Given two strings S and T of length N and M respectively, the task is to find the smallest string that is divisible by both the two strings. If no such string exists, then print -1.

For any two strings A and B, B divides A if and only if A is the concatenation of B at least once.

Examples:

Input: S = “abab”, T = “ab”
Output: abab
Explanation: The string “abab” is same as S and twice the concatenation of string T (“abab” = “ab” + “ab” = T + T)

Input: S = “ccc”, T = “cc”
Output: cccccc
Explanation: The string “cccccc” is concatenation of S and T twice and thrice respectively.
(“cccccc” = “ccc” + “ccc” = S + S)
(“cccccc” = “cc” + “cc” + “cc” = T + T + T)

**TASK SET**
a: List the four values that the string problem gives for S and T after the word "Input".
b: According to the string problem, what should be printed if no string is divisible by both S and T?

**DATA FOR REVIEW**
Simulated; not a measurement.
{"formula": "AgRuF6", "space_group": "F-43m", "property": "electric field gradients and quadrupole couplings", "method": {"name": "r²SCAN", "program": "dft", "known_error": "In our tests on 74 crystals, none a known magnet or with a U, 83 quadrupole couplings lay typically 10% from the measured ones, but small ones can be far off, and in four salts with nearly degenerate d orbitals Fe's Mössbauer splittings were mostly 1.6 to 3 times too large."}, "notes": ["The gradients are for atoms at rest. Vzz is the tensor's principal value of largest size. A coupling is the size of eQVzz/h, for the isotope's tabulated quadrupole moment Q (Stone, IAEA, INDC(NDS)-0833, 2021).", "The gradients are those of the magnetic state, whose order, uneven filling of the orbitals or slight distortion can give a site a gradient or an asymmetry that the structure's symmetry forbids. Where it makes a site's atoms differ, the largest is given. An NQR line leaves out the hyperfine field of that order, which would split it.", "The remaining notes are on the crystal's structure and ground state.", "r²SCAN can choose the wrong magnetic order, or give one to a crystal that really has none."], "caution": "The crystal's structure or ground state is in some doubt; see the notes after the results.", "values": {"sites": {"Ag": {"Vzz_1e21_V_per_m2": -0.005, "asymmetry": 0.0}, "Ru": {"Vzz_1e21_V_per_m2": -0.094, "asymmetry": 0.0, "isotope": "101Ru", "quadrupole_coupling_size_MHz": 1.05, "highest_NQR_line_MHz": 0.314}, "F": {"Vzz_1e21_V_per_m2": 12.3, "asymmetry": 0.36, "Vzz_axis": "along ⟨100⟩ (towards a neighbouring Ru)"}}}, "structure": {"cell": {"a": 7.846}, "sites": [["Ag", "4a", 0, 0, 0], ["Ru", "4c", 0.25, 0.25, 0.25], ["F", "24g", 0.488, 0.25, 0.25]], "relaxed_in": "r²SCAN", "starting_structure": "a calculated one from the Open Quantum Materials Database"}, "ground_state": {"method": "r²SCAN", "program": "dft", "energy_above_hull_meV_per_atom": 69, "magnetic_order": "antiferromagnetic"}, "notes_on_the_results": {"notes": ["By Löwdin's projections, F's p orbital along the axis of Vzz holds 1.71 electrons, and the two across it 1.90 each on average. These counts move charge from anions to cations, so they compare only between sites with like neighbours, and to about 0.03 electron. In our tests an imbalance of under 0.2 electron followed the gradient poorly.", "The remaining notes are on the crystal's structure and ground state.", "The crystal lies 69 meV per atom above another structure of this formula, one from Alexandria in space group R-3.", "In its magnetic order, a distortion strains the crystal by up to 0.2%, which is averaged out in the structure that is given.", "Without a U, the gap in r²SCAN of a compound with moments on an open d shell can be several times too narrow.", "The ground state leaves out spin–orbit coupling, which is strong on Ru, and can change or remove the moments, and with them the order and any gap."]}, "run_times": {"this_property": ["r²SCAN single point with electric field gradients (16 atoms, 216 k-points, spin-polarised): 24 s on 16 vCPUs (Intel Xeon).", "r²SCAN single point (16 atoms, 216 k-points, spin-polarised): 38 s on 16 vCPUs (Intel Xeon).", "Together these used 17 vCPU-minutes."]}}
"H148": -0.03, "mean of all atoms": 0.04}, "gap_eV": {"r²SCAN+rVV10": 0.48, "HSE06-D3(BJ)": 0.85}, "dipole_e_Å": -0.44}]}, "structures": {"about": "Positions in Å of the reacting groups and the atoms that hold them, with the vacuum along +z. The minima and saddles are r²SCAN+rVV10's.", "the path's start": "Si11 8.76 7.81 14.53; Si12 11.06 7.80 15.18; Si23 7.94 5.76 13.68; Si24 11.58 5.97 13.72; Si27 7.93 9.86 13.70; Si28 11.58 9.64 13.72; Si145 8.23 7.32 17.54; Cl146 8.87 8.96 18.52; Cl147 6.44 6.66 18.23; H148 7.89 7.80 16.12; H149 9.23 6.24 17.52", "the saddle": "Si11 8.70 7.80 14.57; Si12 11.03 7.80 15.07; Si23 7.93 5.74 13.68; Si24 11.59 5.93 13.70; Si27 7.93 9.87 13.70; Si28 11.59 9.68 13.71; Si145 9.26 7.54 17.32; Cl146 9.98 9.31 18.01; Cl147 7.67 7.12 18.59; H148 8.17 7.78 16.15; H149 10.04 6.30 17.39", "the path's end": "Si11 8.50 7.80 14.88; Si12 10.90 7.80 14.84; Si23 7.94 5.80 13.71; Si24 11.59 5.88 13.65; Si27 7.93 9.80 13.71; Si28 11.59 9.73 13.65; Si145 11.84 7.80 16.97; Cl146 11.18 9.44 18.00; Cl147 11.28 6.08 17.95; H148 8.05 7.80 16.30; H149 13.32 7.84 16.97"}, "run_times": ["relaxations with the learned potential PET-MAD and D3(BJ) (144 atoms): 79 s on 8 vCPUs (AMD EPYC).", "r²SCAN+rVV10 relaxation in our DFT code, with the learned potential PET-MAD choosing the steps, 6 runs (144 to 149 atoms): 87 to 170 s each on 16 vCPUs (AMD EPYC).", "r²SCAN+rVV10 single point in our DFT code, with a search for lower electronic states, 9 runs (144 to 149 atoms): 161 to 266 s each on 16 vCPUs (AMD EPYC).", "search for the step's paths with the learned potential PET-MAD and D3(BJ), 2 runs (149 to 163 atoms): 3,237 to 3,306 s each on 16 vCPUs (AMD EPYC).", "r²SCAN+rVV10 relaxation of a molecule in our DFT code, with the learned potential PET-MAD choosing the steps (5 atoms): 17 s on 8 vCPUs (AMD EPYC).", "r²SCAN+rVV10 single point of a molecule in our DFT code, with a search for lower electronic states, 2 runs (5 atoms): 21 to 22 s each on 8 vCPUs (AMD EPYC).", "r²SCAN+rVV10 search for saddles and their ends in our DFT code, with the learned potential PET-MAD choosing the steps (149 atoms): 1,490 s on 16 vCPUs (AMD EPYC).", "rev-vdW-DF2 single point of a molecule in our DFT 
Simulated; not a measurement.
{"formula": "Ba2YGaTe5", "space_group": "Cmc2_1", "property": "relaxed structure and ground state", "method": {"name": "PBEsol", "program": "dft", "in_general": "The crystal is relaxed with density functional theory in a plane-wave PAW code, using PBEsol, a GGA functional, with spin. DFT starts from a learned potential's guess (PET-MAD or PET-OMat) where that lies near the starting structure, and from the starting structure too where the guess goes far. A few collinear magnetic orders are tried wherever a moment survives, and the relaxation keeps the starting symmetry unless such an order lowers it. All this is at 0 K, for perfectly ordered crystals, without zero-point energy, spin–orbit coupling, a Hubbard U or long-range dispersion forces.", "caveats": ["Spin–orbit coupling, which is left out, may narrow or close this gap. In our tests on 257 tellurides, pooled over methods from PBE and r²SCAN to hybrids and G₀W₀, it took 0.2 eV off the gap in the median, and up to 0.6."]}, "values": {"volume_Å3_per_atom": 34.15, "density_g_per_cm3": 5.79, "formation_energy_eV_per_atom": -1.306, "band_gap_eV": 0.34, "least_direct_gap_eV": 0.34, "magnetic_order": "none"}, "structure": {"cell": {"a": 4.434, "b": 19.992, "c": 13.871}, "sites": [["Ba", "4a", 0, 0.1205, 0], ["Ba", "4a", 0, 0.1271, 0.3645], ["Y", "4a", 0, 0.206, 0.6647], ["Ga", "4a", 0, 0.4398, 0.2556], ["Te", "4a", 0, 0.0463, 0.6441], ["Te", "4a", 0, 0.295, 0.018], ["Te", "4a", 0, 0.3119, 0.32], ["Te", "4a", 0, 0.354, 0.6809], ["Te", "4a", 0, 0.4984, 0.9196]], "relaxed_in": "PBEsol", "starting_structure": "a measured one from the Crystallography Open Database", "before_relaxation": {"space_group": "Cmc2_1", "cell": {"a": 4.441, "b": 20.035, "c": 14.053}, "sites": [["Ba", "4a", 0, 0.1209, 0], ["Ba", "4a", 0, 0.1275, 0.3618], ["Y", "4a", 0, 0.2049, 0.6622], ["Ga", "4a", 0, 0.4413, 0.2583], ["Te", "4a", 0, 0.0449, 0.6501], ["Te", "4a", 0, 0.296, 0.0171], ["Te", "4a", 0, 0.3128, 0.3164], ["Te", "4a", 0, 0.3527, 0.6797], ["Te", "4a", 0, 0.4982, 0.919]]}}, "measured": ["Measured at 153 K: a = 4.441 Å, b = 20.035 Å and c = 14.053 Å (Yin et al., Inorganic Chemistry, 2012; COD 4330899). The relaxed volume is 1.7% smaller. In the measured cell, the relaxed fractional coordinates put every atom within 0.10 Å of its measured place."], "notes_on_the_results": {"notes": ["Relaxed Ba₂YGaTe₅: space group Cmc2_1, 18 atoms in the primitive cell, 34.15 Å³ per atom, 5.79 g/cm³", "Neighbours: Ba1 has 8 Te at 3.39 to 3.89 Å. Ba2 has 8 Te (7 at 3.40 to 3.75 and 1 at 4.20 Å) [1 more Te at 4.62 Å]. Y has 6 Te at 2.97 to 3.21 Å [YTe₆ octahedron, angles 86 to 95°]. Ga has 4 Te (1 at 2.59, 1 at 2.71 and 2 at 2.72 Å) [GaTe₄ tetrahedron, angles 99 to 117°]. Te1 has 2 Ga at 2.72 Å (109° apart), 1 Y at 3.21 Å and 2 Ba at 3.89 and 4.20 Å. Te2 has 2 Y at 3.01 Å (95° apart) and 3 Ba (2 at 3.45 and 1 at 3.50 Å). Te3 has 1 Ga at 2.71 Å, 2 Y at 3.11 Å and 3 Ba (2 at 3.60 and 1 at 3.75 Å). Te4 has 1 Y at 2.97 Å and 4 Ba (2 at 3.39 and 2 at 3.40 Å). Te5 has 1 Ga at 2.59 Å and 4 Ba (2 at 3.43 and 2 at 3.48 Å). The shortest Y–Ga distance is 3.87 Å.", "Formation energy: −1.306 eV per atom, from bcc Ba (space group Im-3m), hcp Y (space group P6_3/mmc), α-Ga (space group Cmce) and trigonal Te (space group P3_121).", "Magnetism: no moments survive from a start with parallel spins.", "Band gap (PBEsol): 0.34 eV, direct, at Γ. Spin–orbit coupling, which is left out, may narrow or close this gap. In our tests on 257 tellurides, pooled over methods from PBE and r²SCAN to hybrids and G₀W₀, it took 0.2 eV off the gap in the median, and up to 0.6."]}, "run_times": {"this_calculation": ["PBEsol single point, 5 runs (18 atoms): from 30 s (20 k-points, light settings) to 99 s (81 k-points) on 4 vCPUs (Intel Xeon), summing to 5.9 min.", "PBEsol relaxation (18 atoms, 40 k-points, 8 steps): 42 s on 16 vCPUs (Intel Xeon).", "PBEsol single point with band energies (18 atoms, 81 k-points, bands at 66 k-points): 29 s on 16 vCPUs (AMD EPYC).", "PBEsol single point with band energies (18 atoms, 81 k-points, bands at 16 k-points): 91 s on 4 vCPUs (Intel Xeon).", "Together these used 49 vCPU-minutes."]}}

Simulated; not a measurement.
{"material": "HfRu on SiGe(110)", "family": "metallic compounds on silicon and germanium", "design": {"semiconductor": "SiGe", "face": "(110)", "contact": "HfRu"}, "name": "HfRu on SiGe(110)", "semiconductor": "SiGe", "semiconductor_face": "(110)", "contact": "HfRu", "contact_structure": "relaxed from COD 1538250", "contact_space_group": "Pm-3m", "spin": "none, so any magnetic order is left out", "terminating_element": null, "segregated_element": null, "method": "Periodic cells of alternating semiconductor and contact, each with two interfaces and its own orientation of the contact, which takes the strain. The learned potential PET-MAD chose each cell's endings and arrangement. Our DFT code then relaxed all but the semiconductor's middle in r²SCAN (PAW, 480 eV). A barrier joins r²SCAN's Fermi level to the bulk's HSE06 band edges through the electrostatic potential in that middle, with spin–orbit coupling in the valence edge. It and the interface energy are means of the cell's two interfaces. The interface energy is against the bulk semiconductor and the strained contact, whose strain energy is the learned potential's, at the chemical potentials given, which are in the middle of any range that is left free, and against the pure element for any added atoms. That with no reservoir has each cell at the potentials that favour it least, of those that the two crystals allow. A relaxation has settled once its forces are under 0.12 eV/Å and the next step promises under 0.03 eV, or once they are under 0.35 eV/Å and two steps have gained under 0.03 eV.", "check_against_measurements": {"summary": "This method failed its comparison with measurements on such contacts. Against published barriers of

**EXERCISE RESPONSES**
a:
- abab
- ab
- ccc
- cc

b: -1